Among many other productions and adaptations, Graves' Claudius novels have also been adapted for BBC Radio 4 broadcast (2010) and for the stage (1972).
Main article: List of I, Claudius episodes
I, Claudius follows the history of the early Roman Empire, narrated by the elderly Roman Emperor Claudius, from the year 24 BC to his death in AD 54.
The series opens with Augustus, the first Emperor of Rome, attempting to find an heir, and his wife, Livia, plotting to elevate her own son Tiberius to this position. An expert poisoner, Livia uses the covert assassination and betrayal of all rivals to achieve her aims, beginning with the death in 22 BC of Marcellus. The plotting, double-crossing, and murder continue for many decades, through the reign of Tiberius, the political conspiracy of his Praetorian Prefect Sejanus, and the depraved rule of the lunatic emperor Caligula, culminating in the accidental rise to power of his uncle Claudius. Claudius' enlightened reign is marred by the betrayals of his adulterous wife Messalina and his boyhood friend Herod Agrippa. Eventually, Claudius comes to accept the inevitability of his own assassination and consents to marrying his scheming niece, Agrippina the Younger, clearing the way for the ascent of his mad stepson, Nero, whose disastrous reign Claudius vainly hopes will bring about the restoration of the Roman Republic.

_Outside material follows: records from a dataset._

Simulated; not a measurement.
{"formula": "Bi3FeMo2O12", "space_group": "C2/c", "property": "the electronic and static permittivities, Born charges and optical vibrations at Γ", "method": {"name": "the dielectric response, starting from the crystal as relaxed in BLYP", "program": "Our DFT code and perhaps", "run_in": "BLYP", "as_run": ["Our DFT code calculated the response to a field by perturbation theory in BLYP, for the relaxed crystal, in its magnetic order and averaged over that order's domains."], "by_quantity": ["birefringence: BLYP, of the electrons alone, at long wavelengths; in size", "refractive index: BLYP, of the electrons alone, at long wavelengths"], "in_general": "Perturbation theory gives the electronic permittivity and, except in most magnets, the Born charges. Where it can't take the ground state's functional, another stands in. Harmonic vibrations give the ions' part. Against measurements, r²SCAN's electronic permittivity was typically 5% off (HSE06's 2%), at worst 31% high or 66% low, and the top frequency 3%. Across 120 crystals, r²SCAN's static permittivity was typically 4% off below 20, and 21% above. Our DFT code gives the electrons' response and force constants. A repeat uses VASP. Our own scripts take slopes where runs give only forces or Berry phases, impose symmetry and sum rules, find the modes, and apply Gonze and Lee's formulas."}, "caution": "Some of these results are doubtful; see the notes after them.", "structure": {"cell": {"a": 17.297, "b": 12.124, "c": 5.412, "beta": 107.67}, "sites": [["Bi", "4e", 0, 0.1613, 0.25], ["Bi", "8f", 0.1511, 0.3908, 0.4052], ["Fe", "4e", 0, 0.6202, 0.25], ["Mo", "8f", 0.1688, 0.1292, 0.9297], ["O", "8f", 0.048, 0.301, 0.5238], ["O", "8f", 0.0883, 0.4562, -0.0027], ["O", "8f", 0.0921, 0.0512, 0.7078], ["O", "8f", 0.117, 0.2083, 0.1245], ["O", "8f", 0.2144, 0.2115, 0.7414], ["O", "8f", 0.2475, 0.0447, 0.1409]], "relaxed_in": "BLYP", "starting_structure": "a calculated one from the Materials Project"}, "values": {"electronic_permittivity": 5.87, "static_permittivity": null, "refractive_index": 2.423, "birefringence": 0.195, "lowest_optical_vibration_at_Γ_in_cm⁻¹": null, "highest_vibration_at_Γ_without_the_longitudinal_shift_in_cm⁻¹": null, "highest_vibration_at_Γ_with_the_longitudinal_shift_in_cm⁻¹": null}, "notes_on_the_results": {"notes": ["Our DFT code calculated the response to a field by perturbation theory in BLYP, for the relaxed crystal, in its magnetic order and averaged over that order's domains.", "Electronic permittivity ε∞, with the ions held: 5.33 along b, and from 6.01 to 6.27 in the plane of a and c, with a mean of 5.87. Well below the gap and above the vibrations, the mean gives a refractive index of 2.423, and the birefringence is 0.195. In BLYP, whose gaps are usually too narrow, the least direct gap is only 1.32 eV, and spin–orbit coupling is left out, so the index and the figures that follow from it may be far off.", "Born charges in e, as means over directions, with their range over an element's sites: Bi +4.87 to +4.97, Fe +3.24, Mo +4.99, O −2.67 to −1.94.", "The run for the vibrations at Γ was stopped at our time limit, so neither they nor the static permittivity are given."], "on_the_method": {"caveats": ["In BLYP, whose gaps are usually too narrow, the least direct gap is only 1.32 eV, and spin–orbit coupling is left out, so the index and the figures that follow from it may be far off."]}}, "run_times": {"this_calculation": ["Our DFT code, BLYP DFPT Γ-point phonons, permittivity and Born charges with their ground state, unfinished (72 atoms, 3×3×3 k-mesh, spin-polarised): 20 h on 32 vCPUs (Intel Xeon).", "Our DFT code, BLYP DFPT permittivity and Born charges with their ground state (72 atoms, 3×3×3 k-mesh, 4×4×4 k-mesh for the field's response in a reduced basis, spin-polarised): 27 min on 32 vCPUs (AMD EPYC).", "Together these used 654 vCPU-hours."]}}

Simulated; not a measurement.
{"formula": "YPu2F8", "space_group": "C2/m", "property": "Bader charges", "method": {"name": "r²SCAN+U (U = 1 eV on Pu), with Bader's analysis of the density", "program": "our DFT code", "known_error": "In our tests on over 100 crystals, our DFT code's and VASP's mean charges of an element differed by 0.01 e in the median, and by about 0.3 e at most, in perchlorates, where our DFT code's match a calculation with all the electrons."}, "notes": ["A Bader charge is not an oxidation state: in a salt it's usually smaller, and in an alloy it also counts how the atoms share the space.", "Our own script averages the atoms' charges, and gives any maximum of the density on a bond between two like atoms of a non-metal or metalloid to those atoms.", "Electrons between the atoms, as in an electride, count as an atom's unless the density has a maximum there.", "The values leave out spin–orbit coupling.", "The remaining notes are on the crystal's structure and ground state.", "The ground state's moments on plutonium are the spins alone, without the orbital moments that spin–orbit coupling brings. The real moments on plutonium, and their order, may be quite different, and in many such metals they vanish.", "r²SCAN+U can choose the wrong magnetic order, or give one to a crystal that really has none."], "caution": "The crystal's structure or ground state is in some doubt; see the notes after the results.", "structure": {"cell": {"a": 12.937, "b": 3.995, "c": 7.38, "beta": 102.61}, "sites": [["Y", "2a", 0, 0, 0], ["Pu", "4i", 0.2347, 0, 0.7332], ["F", "4i", 0.0548, 0, 0.7453], ["F", "4i", 0.1926, 0, 0.0734], ["F", "4i", 0.3069, 0, 0.4475], ["F", "4i", 0.4249, 0, 0.8687]], "relaxed_in": "r²SCAN+U (U = 1 eV on Pu)", "starting_structure": "a calculated one from the Alexandria database"}, "values": {"mean_charges_e": {"Y": 2.42, "Pu": 2.05, "F": -0.81}, "mean_basin_volumes_Å3": {"Y": 12.3, "Pu": 20.2, "F": 15.5}}, "ground_state": {"method": "r²SCAN+U", "program": "our DFT code", "energy_above_hull_meV_per_atom": 117, "magnetic_order": "ferromagnetic", "kind_of_order_is_decided_in_this_method": false}, "notes_on_the_results": {"notes": ["The basins leave out 5% of the cell, where the density is under 0.001 electrons per bohr³.", "The remaining notes are on the crystal's structure and ground state.", "The lowest calculated mixture of competing phases rests on the fitted energy of Pu, with which that metal's compounds can be off by 1 eV for each of its atoms. Alloys and other metal-rich compounds of Pu are left out in r²SCAN+U, and one of them might lower the mixture.", "The magnetic order is undecided, since the lowest states are too close to rank with confidence.", "The ground state's Fermi level lies about 0.1 eV above a gap of about 0.8 eV, with 1 electron between them for every 11 atoms, and about 0.2 eV below a gap of about 0.5 eV, with 1 hole between them for every 11 atoms.", "The crystal comes out as a metal with its U, which suits insulators: a U favours moments, and an order of charges or orbitals that would open a gap can be missed."]}, "run_times": {"this_property": ["Our DFT code, r²SCAN+U single point with Bader charges (11 atoms, 540 k-points, spin-polarised): 52 s on 16 vCPUs (Intel Xeon)."]}}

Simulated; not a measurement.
{"formula": "GdCo9Si4", "space_group": "I4/mcm", "property": "magnetic moments under pressure", "method": {"name": "r²SCAN, from cells of slightly less and more volume with the shape and atoms relaxed, at 0 K", "program": "dft", "known_error": "In our tests of r²SCAN on three strongly magnetic metals, the net moment's fall with pressure was within 12% of the measured one in two of them, but three times too small in YFe₂, and in 29 crystals whose d ln m/d ln V was 1 or more, another meta-GGA found no magnetic order in half, and typically differed by a factor of two in the rest."}, "notes": ["The remaining notes are on the crystal's structure and ground state.", "r²SCAN puts the magnetic metals Cr, Fe and Co too low in energy beside many of their compounds, so one that has been made can seem unstable, most of all where that element is among its competing phases.", "r²SCAN can give a metal moments that are too large, or that the real one lacks, and can choose the wrong order."], "caution": "The crystal's structure or ground state is in some doubt; see the notes after the results.", "values": {"log_moment_slope_with_log_volume": 0.53, "hydrostatic_bulk_modulus_GPa": 198}, "structure": {"cell": {"a": 7.657, "c": 11.545}, "sites": [["Gd", "4a", 0, 0, 0.25], ["Co", "4d", 0, 0.5, 0], ["Co", "16k", 0.0682, 0.1961, 0], ["Co", "16l", 0.1291, 0.6291, 0.3196], ["Si", "16l", 0.1674, 0.6674, 0.1248]], "relaxed_in": "r²SCAN", "starting_structure": "a calculated one from the Materials Project"}, "ground_state": {"method": "r²SCAN", "program": "dft", "energy_above_hull_meV_per_atom": 5, "magnetic_order": "ferromagnetic", "kind_of_order_is_decided_in_this_method": false}, "notes_on_the_results": {"notes": ["With 2% less and more volume (steps of 0.02 in ln V), and the shape and atoms relaxed, in the same magnetic order, the pressure changes by +4.16 and −3.75 GPa, which is a bulk modulus of 198 GPa. Each 1% of volume changes a by 0.31% and c by 0.38%.", "The integral of the spin density's size, which is 1.38 μB per atom, changes by −0.96% when squeezed and by +1.16% when stretched, so d ln m/d ln V is 0.53. The net moment changes by −0.085 and +0.129 μB per formula unit.", "The remaining notes are on the crystal's structure and ground state.", "The magnetic order is undecided, since the lowest states are too close to rank with confidence."]}, "run_times": {"this_property": ["r²SCAN relaxation in a fixed cell, 5 runs (28 atoms, 7×7×7 k-mesh, spin-polarised): from 44 s (2 steps) to 1.7 min (3 steps) on 16 vCPUs, summing to 5.4 min."]}}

-156, "desorption": {"log10_prefactor_per_second_at_250_C": 16.7, "arrhenius_activation_energy_eV_at_250_C": {"r²SCAN+rVV10": 0.77, "rev-vdW-DF2": 0.61, "optB88-vdW": 0.68, "HSE06-D3(BJ)": 0.67, "ωB97M-V": 0.74}, "log10_rate_constant_per_second": {"r²SCAN+rVV10": [7.5, 9.3, 10.4, 11.3], "rev-vdW-DF2": [9.4, 10.8, 11.7, 12.4], "optB88-vdW": [8.5, 10.1, 11.1, 11.9], "HSE06-D3(BJ)": [8.6, 10.2, 11.2, 12.0], "ωB97M-V": [7.9, 9.6, 10.7, 11.5], "spread": [1.9, 1.5, 1.3, 1.1]}}, "log10_share_of_sites_taken_if_it_did_not_react": {"r²SCAN+rVV10": [-2.7, -4.5, -5.7, -6.6], "rev-vdW-DF2": [-4.6, -6.1, -7.0, -7.7], "optB88-vdW": [-3.7, -5.4, -6.4, -7.2], "HSE06-D3(BJ)": [-3.9, -5.5, -6.5, -7.3], "ωB97M-V": [-3.1, -4.8, -6.0, -6.8], "spread": [1.9, 1.6, 1.3, 1.1]}}, "reactions": [{"equation": "C₂H₅O* + H₂O → EtOH + OH*", "vibrations": "calculated", "over_its_transition_state_from_the_bound_molecule": {"log10_prefactor_per_second_at_250_C": 12.8, "arrhenius_activation_energy_eV_at_250_C": {"r²SCAN+rVV10": 0.71, "rev-vdW-DF2": 0.69, "optB88-vdW": 0.75, "HSE06-D3(BJ)": 0.73, "ωB97M-V": 0.8}, "log10_rate_constant_per_second": {"r²SCAN+rVV10": [4.3, 5.9, 7.0, 7.8], "rev-vdW-DF2": [4.5, 6.1, 7.2, 8.0], "optB88-vdW": [3.9, 5.6, 6.7, 7.6], "HSE06-D3(BJ)": [4.2, 5.8, 6.9, 7.7], "ωB97M-V": [3.3, 5.1, 6.3, 7.2], "spread": [1.2, 1.0, 0.9, 0.8]}}, "log10_reverse_rate_constant_per_second": {"r²SCAN+rVV10": [10.2, 10.7, 11.0, 11.3], "rev-vdW-DF2": [10.7, 11.1, 11.4, 11.6], "optB88-vdW": [10.3, 10.8, 11.1, 11.3], "HSE06-D3(BJ)": [9.9, 10.4, 10.8, 11.1], "ωB97M-V": [8.6, 9.4, 10.0, 10.4], "spread": [2.1, 1.7, 1.4, 1.2]}, "desorption_of_its_by_product": {"log10_prefactor_per_second_at_250_C": 17.6, "arrhenius_activation_energy_eV_at_250_C": {"r²SCAN+rVV10": 0.62, "optB88-vdW": 0.63, "HSE06-D3(BJ)": 0.52, "ωB97M-V": 0.65}, "log10_rate_constant_per_second": {"r²SCAN+rVV10": [10.2, 11.7, 12.6, "at once"], "rev-vdW-DF2": [12.1, "at once", "at once", "at once"], "optB88-vdW": [10.1, 11.5, 12.5, 13.2], "HSE06-D3(BJ)": [11.4, 12.6, "at once", "at once"], "ωB97M-V": [9.8, 11.4, 12.4, 13.0], "spread": [2.3, null, null, null]}}, "log10_chance_that_a_colliding_molecule_reacts_before_it_leaves": {"r²SCAN+rVV10": [-3.4, -3.4, -3.4, -3.4], "rev-vdW-DF2": [-4.9, -4.7, -4.6, -4.4], "optB88-vdW": [-5.1, -4.6, -4.4, -4.3], "HSE06-D3(BJ)": [-4.5, -4.4, -4.3, -4.2], "ωB97M-V": [-4.6, -4.5, -4.4, -4.3], "spread": [1.7, 1.3, 1.2, 1.0]}, "log10_rate_per_site_per_second": {"r²SCAN+rVV10": [1.3, 1.4, 1.3, 1.2], "rev-vdW-DF2": [-0.1, 0.0, 0.1, 0.2], "optB88-vdW": [-0.3, 0.2, 0.3, 0.4], "HSE06-D3(BJ)": [0.3, 0.3, 0.4, 0.5], "ωB97M-V": [0.2, 0.3, 0.3, 0.4], "spread": [1.6, 1.4, 1.2, 1.0]}}]}, "notes_on_the_results": {"doubts": ["This is one patch of 1.5 nm² of one glass, whose sites differ from each other and from other patches'. It has a hollow about 5 Å deep. In r²SCAN+rVV10 its three water molecules gain 1.35, 1.05 and 0.44 eV in turn, so the last is too weakly bound to stay even in moist air, and the second would probably desorb in a hot, dry reactor.", "The layer is crowded, in that its weakest molecule gains 0.5 eV less than a lone one in r²SCAN+rVV10. Any one molecule's loss can relieve that, so a fast loss may only thin the layer."]}, "run_times": ["r²SCAN+rVV10 relaxation, with the learned potential PET-MAD choosing the steps, 5 runs (147 to 156 atoms): 54 to 288 s each on 16 vCPUs (AMD EPYC, Intel Xeon).", "r²SCAN+rVV10 single point, with a search for lower electronic states, 8 runs (147 to 156 atoms): 112 to 320 s each on 16 vCPUs (AMD EPYC, Intel Xeon).", "r²SCAN+rVV10 relaxation of a molecule in the DFT code, with the learned potential PET-MAD choosing the steps, 2 runs (3 to 9 atoms): 14 to 23 s each on 8 vCPUs (AMD EPYC, Intel Xeon).", "r²SCAN+rVV10 single point of a molecule in the DFT code, with a search for lower electronic states, 2 runs (3 to 9 atoms): 15 to 91 s each on 8 vCPUs (AMD EPYC, Intel Xeon).", "search for the step's paths with the learned potential PET-MAD and D3(BJ) (156 atoms): 5,216 s on 32 vCPUs (AMD EPYC).", "r²SCAN+rVV10 search for saddles and their ends in the DFT code, with the learned potential PET-MAD choosing the steps (156 atoms): 659 s on 16 vCPUs (AMD EPYC).", "anneals by molecular dynamics, and relaxations with a learned potential, and not DFT (147 atoms): 47 s on one shared H100.", "rev-vdW-DF2 single point of a molecule in the DFT code, with a search for lower electronic states, 2 runs (3 to 9 atoms): 9 to 26 s each on 8 vCPUs (AMD EPYC, Intel Xeon).", "optB88-vdW single point of a molecule in the DFT code, with a search for lower electronic states, 2 runs (3 to 9 atoms): 16 to 27 s each on 8 vCPUs (AMD EPYC, Intel Xeon).", "HSE06-D3(BJ) single point of a molecule in the DFT code, with a search for lower electronic states, 2 runs (3 to 9 atoms): 10 to 31 s each on 8 vCPUs (AMD EPYC, Intel Xeon).", "ωB97M-V single point of a molecule in the DFT code, with a search for lower electronic states, 2 runs (3 to 9 atoms): 44 to 77 s each on 8 vCPUs (AMD EPYC, Intel Xeon).", "rev-vdW-DF2 single point, with a search for lower electronic states (153 atoms): 77 s on 16 vCPUs (Intel Xeon).", "optB88-vdW single point, with a search for lower electronic states (153 atoms): 99 s on 16 vCPUs (Intel Xeon).", "HSE06-D3(BJ) single point, with a search for lower electronic states (153 atoms): 21 s on one H100.", "ωB97M-V single point, with a search for lower electronic states (153 atoms): 54 s on one H100.", "rev-vdW-DF2 single points on 4 structures in the DFT code, with a search for lower electronic states (156 atoms): 226 s on 16 vCPUs (AMD EPYC).", "optB88-vdW single points on 4 structures in the DFT code, with a search for lower electronic states (156 atoms): 248 s on 16 vCPUs (AMD EPYC).", "HSE06-D3(BJ) single points on 4 structures in the DFT code, with a search for lower electronic states (156 atoms): 2,826 s on 16 vCPUs (Intel Xeon).", "ωB97M-V single points on 4 structures in the DFT code, with a search for lower electronic states (156 atoms): 8,951 s on 16 vCPUs (Intel Xeon).", "r²SCAN+rVV10 force constants by finite differences in the DFT code, 7 runs (147 to 156 atoms): 110 to 3,344 s each on 16 vCPUs (AMD EPYC, Intel Xeon).", "r²SCAN+rVV10 force constants by finite differences in the DFT code, 2 runs (3 to 9 atoms): 57 to 714 s each on 8 vCPUs (AMD EPYC, Intel Xeon)."]}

The series was produced by Joan Sullivan and Martin Lisemore, and directed by Herbert Wise. Production was delayed because of complex negotiations between the BBC and the copyright holders of Alexander Korda's aborted 1937 film version. This did, however, give the scriptwriter Jack Pulman more time to fine-tune his script.
The series was shot on videotape in the studios at BBC Television Centre, for artistic rather than budgetary reasons. I, Claudius was made at a relatively low cost of £60,000 for an hour of broadcast material (£442,000 in 2020), in a series that had a total running time of 650 minutes.
As alluded to in the 2002 documentary I, Claudius: A Television Epic, the original version of episode 8, "Zeus, by Jove!", included a closing shot after Caligula has cut the fetus from Drusilla's womb, which was considered very shocking. It was therefore re-edited several times, even on the day of its premiere, by order of Bill Slater, then head of Serials Department. After initial broadcast and a rerun two days later, the scene was edited again, so that the episode is now "somewhat attenuated". The "slightly nastier version" of the episode's closing (a scene that used "makeup on her belly") was allegedly shown twice in 1976, but is now lost since the BBC no longer has a copy of it. Pulman noted that the original script for the episode ended with "a long shot showing the butchered woman hanging on a chariot".
The 2002 documentary, which features extensive interviews with all the principal cast members, revealed many previously unknown facts about the casting and development of the series, among them being:
Wilfred Josephs wrote the title music. David Wulstan and the Clerkes of Oxenford ensemble provided the (diegetic) music for most episodes.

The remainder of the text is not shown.